Berry good news: Mild winter weather hasn't contained itself to Illinois. Warmer than usual winter temps in the Sunshine State mean a bumper crop of strawberries. So as we watch the price of peanut butter and beef climb, we should see berry prices trending down.
"We complained when it was too cold, and now we're complaining this year that it's too hot," Ted Campbell of the Florida Strawberry Growers Association told The Associated Press. "It's a very challenging year."
According to the United States Department of Agriculture, a pound of strawberries on March 2 was selling at major grocery stores for an average of $2.15 -- an eight-cent drop from the previous week and a 28-cent drop from last year at the same time.
Florida is the nation's biggest strawberry producer in January and February, while California is the largest in the spring.
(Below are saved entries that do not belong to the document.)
Y6SnTe2Se3 (C2/m) by r2SCAN+rVV10 (remark: metallic, and in good metals electrons carry most of the heat) => ratio of bulk modulus to shear modulus 1.75, P-wave velocity VP 4.63 km/s, transverse elastic wave velocity vt 2.64 km/s, mean acoustic wave velocity 2.93 km/s, Debye temperature (ΘD) 293 K, minimum lattice thermal conductivity 0.62 W m⁻¹ K⁻¹
Sc3Au3Sb4 (I-43d) by DFT-r2SCAN => ratio of bulk modulus to shear modulus 2.57, P-wave velocity VP 3.90 km/s, transverse elastic wave velocity vt 1.97 km/s, mean acoustic wave velocity 2.21 km/s, Debye temperature (ΘD) 234 K, minimum lattice thermal conductivity 0.55 W m⁻¹ K⁻¹
As2Ge (Pbam) by r2SCAN+rVV10 => ratio of bulk modulus to shear modulus 1.52, P-wave velocity VP 3.17 km/s, transverse elastic wave velocity vt 1.87 km/s, mean acoustic wave velocity 2.08 km/s, Debye temperature (ΘD) 214 K, minimum lattice thermal conductivity 0.46 W m⁻¹ K⁻¹
In2Te5(II) (C2/c) by r2SCAN+rVV10 => ratio of bulk modulus to shear modulus 1.69, P-wave velocity VP 2.40 km/s, transverse elastic wave velocity vt 1.38 km/s, mean acoustic wave velocity 1.53 km/s, Debye temperature (ΘD) 140 K, minimum lattice thermal conductivity 0.27 W m⁻¹ K⁻¹
Ga5Ir2 (C2/c) by DFT-r2SCAN (remark: metallic, and in good metals electrons carry most of the heat) => ratio of bulk modulus to shear modulus 1.78, P-wave velocity VP 4.48 km/s, transverse elastic wave velocity vt 2.54 km/s, mean acoustic wave velocity 2.83 km/s, Debye temperature (ΘD) 333 K, minimum lattice thermal conductivity 0.83 W m⁻¹ K⁻¹
Al2Cl8Sr (P2/c) by r2SCAN+rVV10 => ratio of bulk modulus to shear modulus 2.46, P-wave velocity VP 3.15 km/s, transverse elastic wave velocity vt 1.62 km/s, mean acoustic wave velocity 1.81 km/s, Debye temperature (ΘD) 179 K, minimum lattice thermal conductivity 0.39 W m⁻¹ K⁻¹
HfTaSe4 (C2/m) by r2SCAN+rVV10 (remark: metallic, and in good metals electrons carry most of the heat) => ratio of bulk modulus to shear modulus 1.40, P-wave velocity VP 3.13 km/s, transverse elastic wave velocity vt 1.89 km/s, mean acoustic wave velocity 2.09 km/s, Debye temperature (ΘD) 217 K, minimum lattice thermal conductivity 0.47 W m⁻¹ K⁻¹
CrGaNiO4 (Imma) by r2SCAN+U => ratio of bulk modulus to shear modulus 2.40, P-wave velocity VP 7.61 km/s, transverse elastic wave velocity vt 3.94 km/s, mean acoustic wave velocity 4.41 km/s, Debye temperature (ΘD) 607 K, minimum lattice thermal conductivity 1.8 W m⁻¹ K⁻¹
CuNiO2 (C2/m) by r2SCAN+U => ratio of bulk modulus to shear modulus 2.54, P-wave velocity VP 6.38 km/s, transverse elastic wave velocity vt 3.24 km/s, mean acoustic wave velocity 3.63 km/s, Debye temperature (ΘD) 508 K, minimum lattice thermal conductivity 1.6 W m⁻¹ K⁻¹
Hf2MoZn (P4/mmm) by DFT-r2SCAN (remark: metallic, and in good metals electrons carry most of the heat) => ratio of bulk modulus to shear modulus 2.53, P-wave velocity VP 4.11 km/s, transverse elastic wave velocity vt 2.09 km/s, mean acoustic wave velocity 2.35 km/s, Debye temperature (ΘD) 266 K, minimum lattice thermal conductivity 0.67 W m⁻¹ K⁻¹
Fe2IrNi9 (P4/mmm) by DFT-r2SCAN (remark: metallic, and in good metals electrons carry most of the heat) => ratio of bulk modulus to shear modulus 2.23, P-wave velocity VP 5.84 km/s, transverse elastic wave velocity vt 3.09 km/s, mean acoustic wave velocity 3.46 km/s, Debye temperature (ΘD) 461 K, minimum lattice thermal conductivity 1.3 W m⁻¹ K⁻¹
K2GeSe3 (P-1) by r2SCAN+rVV10 => ratio of bulk modulus to shear modulus 2.10, P-wave velocity VP 2.90 km/s, transverse elastic wave velocity vt 1.57 km/s, mean acoustic wave velocity 1.75 km/s, Debye temperature (ΘD) 166 K, minimum lattice thermal conductivity 0.34 W m⁻¹ K⁻¹
Ag4CaLaSi4 (P4/mmm) by DFT-r2SCAN (remark: metallic, and in good metals electrons carry most of the heat) => ratio of bulk modulus to shear modulus 1.76, P-wave velocity VP 5.09 km/s, transverse elastic wave velocity vt 2.89 km/s, mean acoustic wave velocity 3.22 km/s, Debye temperature (ΘD) 356 K, minimum lattice thermal conductivity 0.84 W m⁻¹ K⁻¹
Ca4Mg (C2/m) by DFT-r2SCAN (remark: metallic, and in good metals electrons carry most of the heat) => ratio of bulk modulus to shear modulus 2.68, P-wave velocity VP 4.36 km/s, transverse elastic wave velocity vt 2.18 km/s, mean acoustic wave velocity 2.44 km/s, Debye temperature (ΘD) 215 K, minimum lattice thermal conductivity 0.42 W m⁻¹ K⁻¹
FeI3Tl (Pnma) by r2SCAN+U+rVV10 => ratio of bulk modulus to shear modulus 1.95, P-wave velocity VP 2.52 km/s, transverse elastic wave velocity vt 1.39 km/s, mean acoustic wave velocity 1.55 km/s, Debye temperature (ΘD) 143 K, minimum lattice thermal conductivity 0.28 W m⁻¹ K⁻¹
IrMnO4 (I4_1md) by r2SCAN+U => ratio of bulk modulus to shear modulus 1.98, P-wave velocity VP 6.02 km/s, transverse elastic wave velocity vt 3.31 km/s, mean acoustic wave velocity 3.69 km/s, Debye temperature (ΘD) 507 K, minimum lattice thermal conductivity 1.5 W m⁻¹ K⁻¹
LuFe6Ge6 (P6/mmm) by DFT-r2SCAN (remark: metallic, and in good metals electrons carry most of the heat) => ratio of bulk modulus to shear modulus 1.55, P-wave velocity VP 5.33 km/s, transverse elastic wave velocity vt 3.14 km/s, mean acoustic wave velocity 3.48 km/s, Debye temperature (ΘD) 429 K, minimum lattice thermal conductivity 1.1 W m⁻¹ K⁻¹
Ruddlesden–Popper K2La2O10Ti3 by DFT-r2SCAN => ratio of bulk modulus to shear modulus 1.93, P-wave velocity VP 6.34 km/s, transverse elastic wave velocity vt 3.51 km/s, mean acoustic wave velocity 3.91 km/s, Debye temperature (ΘD) 493 K, minimum lattice thermal conductivity 1.3 W m⁻¹ K⁻¹
Al2Ba2CaGe2 (Immm) by DFT-r2SCAN (remark: metallic, and in good metals electrons carry most of the heat) => ratio of bulk modulus to shear modulus 1.61, P-wave velocity VP 3.99 km/s, transverse elastic wave velocity vt 2.33 km/s, mean acoustic wave velocity 2.58 km/s, Debye temperature (ΘD) 248 K, minimum lattice thermal conductivity 0.50 W m⁻¹ K⁻¹
CsF10In3 (Pmma) by DFT-r2SCAN => ratio of bulk modulus to shear modulus 1.55, P-wave velocity VP 4.19 km/s, transverse elastic wave velocity vt 2.47 km/s, mean acoustic wave velocity 2.73 km/s, Debye temperature (ΘD) 327 K, minimum lattice thermal conductivity 0.82 W m⁻¹ K⁻¹
MgY3Zn (Cmcm) by DFT-r2SCAN (remark: metallic, and in good metals electrons carry most of the heat) => ratio of bulk modulus to shear modulus 1.76, P-wave velocity VP 4.40 km/s, transverse elastic wave velocity vt 2.50 km/s, mean acoustic wave velocity 2.78 km/s, Debye temperature (ΘD) 277 K, minimum lattice thermal conductivity 0.58 W m⁻¹ K⁻¹
Ca3Rh4Sn2 (C2/m) by DFT-r2SCAN (remark: metallic, and in good metals electrons carry most of the heat) => ratio of bulk modulus to shear modulus 2.70, P-wave velocity VP 4.20 km/s, transverse elastic wave velocity vt 2.09 km/s, mean acoustic wave velocity 2.35 km/s, Debye temperature (ΘD) 250 K, minimum lattice thermal conductivity 0.60 W m⁻¹ K⁻¹
AsIn2Se (P4/mmm) by DFT-r2SCAN (remark: metallic, and in good metals electrons carry most of the heat) => ratio of bulk modulus to shear modulus 1.75, P-wave velocity VP 4.20 km/s, transverse elastic wave velocity vt 2.39 km/s, mean acoustic wave velocity 2.66 km/s, Debye temperature (ΘD) 276 K, minimum lattice thermal conductivity 0.61 W m⁻¹ K⁻¹
ordered BaTe0.8Se0.2 (Immm) by r2SCAN+rVV10 => ratio of bulk modulus to shear modulus 1.73, P-wave velocity VP 3.42 km/s, transverse elastic wave velocity vt 1.96 km/s, mean acoustic wave velocity 2.17 km/s, Debye temperature (ΘD) 187 K, minimum lattice thermal conductivity 0.34 W m⁻¹ K⁻¹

The other factor keeping the price of Florida berries low: Mexican imports.
The USDA reports that between Jan. 1 and March 8, Mexico shipped 190 million pounds of strawberries to the U.S. During the same time, Florida shipped 185 million pounds nationwide.
The Midwest berry season is still a ways off, and while I'm a big eat-local proponent, I'm also a strawberry lover and plan to eat my share of domestic berries until the plants in my yard start producing.
Berry good tool: A paring knife is all I use to trim and slice strawberries, but my son, Jerome (you can read his column in today's Suburban Parent), went crazy for the Kuhn Rikon Strawberry Knife Colori.
This handy little gadget opens like a pocket knife (hence the instant appeal!) to reveal a scoop on one end that can be used to remove the leaves and pale inner calyx. The other end contains a small high-carbon Japanese steel blade that folds out for slicing.
Don't let its cutesy appearance fool you into thinking this is a toy ... this knife is razor sharp so handle with care.
The Strawberry Knife Colori costs $12; look for it at Sur la Table or online kitchen retailers.